What factors determine where I will publish a paper?

  • Will the people I want to read this paper see it? If I'm following up on the work of another group (perhaps to show a different viewpoint, sometimes to show algorithmic improvements or to fix problems with a previous paper), I will want to submit the paper to the same journal, even if there's an impact factor issue.

As a young computational scientist still in the career development phase of my career, I would submit that there is an additional, and perhaps even more critical aspect to this question. . . .

  • Will people who may be in a position to evaluate me see this paper? I've often spoken with peers in the computational science field about the need to have a "home turf": computational science is a highly interdisciplinary field. Unfortunately, we are not really able to be considered as computational scientists when it comes time to be considered for a permanent position. In the absence of working in a computational sciences department, We will have to apply for tenure in an existing department, which usually means that our "peers" will be other engineers, scientists, and mathematicians—many of whom do not really have a strong background in computational science. This means that even if you want to go in the cross-fertilizing direction, you still need to focus some of your publications in the go-to journals for your discipline. This is a challenge that many of our peers will not necessarily have to face, and it's an additional complication in our lives. But it's something we have to be aware of before we start working!

  • How much competition do I have right now? The more crowded a field, the more important it is to get the results in early. While it's great to try to go to Nature or Science with every paper out of your group (presuming you're not in pure math, or something similar), being first out of the gate in a "hot" field matters much more than publishing in the "best" journal in a field.
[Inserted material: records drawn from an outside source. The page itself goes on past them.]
DFT results

trigonal MoSiC2 (P3m1) by PET-MAD-S 1.6 (machine-learned potential) => volume 11.5 Å³ per atom
cubic Tl2TeCl6 (Fm-3m), biaxial ε∥ = +1.5%, (001) plane by DFT (PBEsol) => calculated smallest direct gap 2.482 eV
monoclinic HfTiN2O (Cm), strained +1.12% in shear between [100] and [010] by DFT (PBEsol) => mean distance to the nearest neighbour 2.021 Å, shortest distance from Ti to its first shell of neighbours 1.906 Å, longest distance from Ti to its first shell of neighbours 2.301 Å
tetragonal HfZr2SnS8 (I-4) by DFT (PBEsol) => hole mass (harmonic mean over directions) 0.527 m_e
orthorhombic Al4PAs3 (Amm2) by DFT (PBEsol) => lattice constant a 3.979 Å, lattice constant b 7.960 Å, lattice constant c 11.26 Å, density 3.388 g/cm³, mean distance to the nearest neighbour 2.417 Å
CrFeNi2P2 (P-62m) by DFT (PBE) => volume 11.3 Å³ per atom
TaW3S4Se4 (P3m1), -0.5% uniaxial strain along [1-100] by GFN1-xTB (tight binding) => density of states within about 0.4 eV of the Fermi level 0.262 states/eV per atom, energy relative to the unstrained cell 0.237 meV/atom, uniaxial stress, positive in tension -0.867 GPa
rhombohedral SrTi2HfO6 (R32), pressurized to 6 GPa by BLYP => net magnetic moment 0.13 μB per atom
tungsten ditelluride (WTe2), isolated sheet by LAK => lowest optical phonon at the zone centre (negative if imaginary) 120.5 cm⁻¹
cubic Rb2InScF6 (Fm-3m) by PET-MAD-S 1.6 (machine-learned potential) => volume 19.4 Å³ per atom
rhombohedral Fe2Co4InPb (R-3m) by DFT (LDA) => largest spin moment on one atom 3.036 μB
trigonal Mn6O (P-31m), +1.5% strain along [0001], no Poisson relaxation by DFT (PBE) => calculated band gap 0.00 eV
monoclinic SbFeNi2O6 (P2_1/c) by PBE+U => net magnetic moment 0.10 μB per atom
clausthalite (lead selenide), -0.8% strain applied along the [110] axis by PET-MAD-S 1.6 (machine-learned potential) => volume 29.5 Å³ per atom [observed: unstrained PbSe (Fm-3m): volume 28.45 Å³/atom (120 K, diffraction)]
orthorhombic KCaBr2I (Pmma) by DFT (PBE) => formation energy -1.86 eV per atom
tetragonal strontium digermanide (SrGe2) (I4/mmm) by MACE-MPA-0 (machine-learned potential) => elastic constant C11 41.00 GPa, elastic constant C12 25.87 GPa, elastic constant C13 -1.64 GPa, elastic constant C33 117.5 GPa, elastic constant C44 -6.61 GPa
trigonal silver aluminum telluride (AgAlTe2) (P-3m1) by PET-OMat-S (machine-learned potential) => elastic constant C44 1.68 GPa, Poisson's ratio (Hill average) 0.442, longitudinal speed of sound in a polycrystal 3.131 km/s, transverse speed of sound in a polycrystal 1.011 km/s, elastic Debye temperature 116.5 K
cubic RhMn (Pm-3m) by DFT (PBE) (remark: not the ground state) => density of states within about 0.4 eV of the Fermi level 1.146 states/eV per atom, largest spin moment on one atom 3.547 μB [observed: RhMn (tetragonal CuAu (L1_0) type, P4/mmm): ordered moment 2.3 μB (for Mn, 77 K, neutron diffraction)]
orthorhombic Ta2AsP (Imm2) by MS2 (remark: doubtful: it includes the strain energy of another functional's geometry) => formation energy -0.76 eV per atom
trigonal CsKBr2 (P-3m1), biaxial ε∥ = +0.75%, (0001) plane by PET-OMat-S (machine-learned potential) (remark: without LO-TO splitting) => highest zone-center phonon frequency 114 cm⁻¹
tetragonal molybdenum monoarsenide (MoAs) (I4_1md) by MACE-MPA-0 (machine-learned potential) => elastic constant C44 86.46 GPa
rhombohedral LiGeSi (R3m) by PBE+D3 => density of states within about 0.2 eV of the Fermi level 0.286 states/eV per atom, mean Fermi velocity 7.703 10⁵ m/s
rhombohedral copper antimony diselenide (CuSbSe2) (R3m) by AM05 => density of states within about 0.2 eV of the Fermi level 0.452 states/eV per atom, mean Fermi velocity 3.651 10⁵ m/s
orthorhombic NaAgH2O2 (P2_12_12), +3% strain applied along the [100] axis by DFT (PBE) => mean electron effective mass 1.58 electron masses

  • How important is this paper? A paper that represents a body of work that provides a lot of new data, but not really much in the way of ground-breaking insight, probably doesn't merit going to a top-level journal. It's probably better to look for a reputable journal. However, if you've really found something big, shoot high, so long as you're not worried about the time crunch that affects the big journals. (It can take longer, for instance, to publish in Physical Review Letters than in one of the other Physical Review series, which are of comparable quantity.)

After all of these are taken into account, then I'll start worrying about issues like impact factor, but then only as a loose quality control measure. Differences of 10-20% are essentially meaningless, but a 1.0 versus a 2.0, or a 2.0 versus a 3.0, does represent a measurable level of difference between journals.


In an ideal world, you would only consider one thing when choosing where to submit a manuscript:

which journal's readership includes the broadest audience that would be interested in this work?

In practice, you also consider other factors, perhaps most significantly

How much will publishing in this journal help my career?

Anyone who can understand your work well will judge it by its actual significance, but those who are too far removed may use the quality of the journal as a proxy for the quality of your paper.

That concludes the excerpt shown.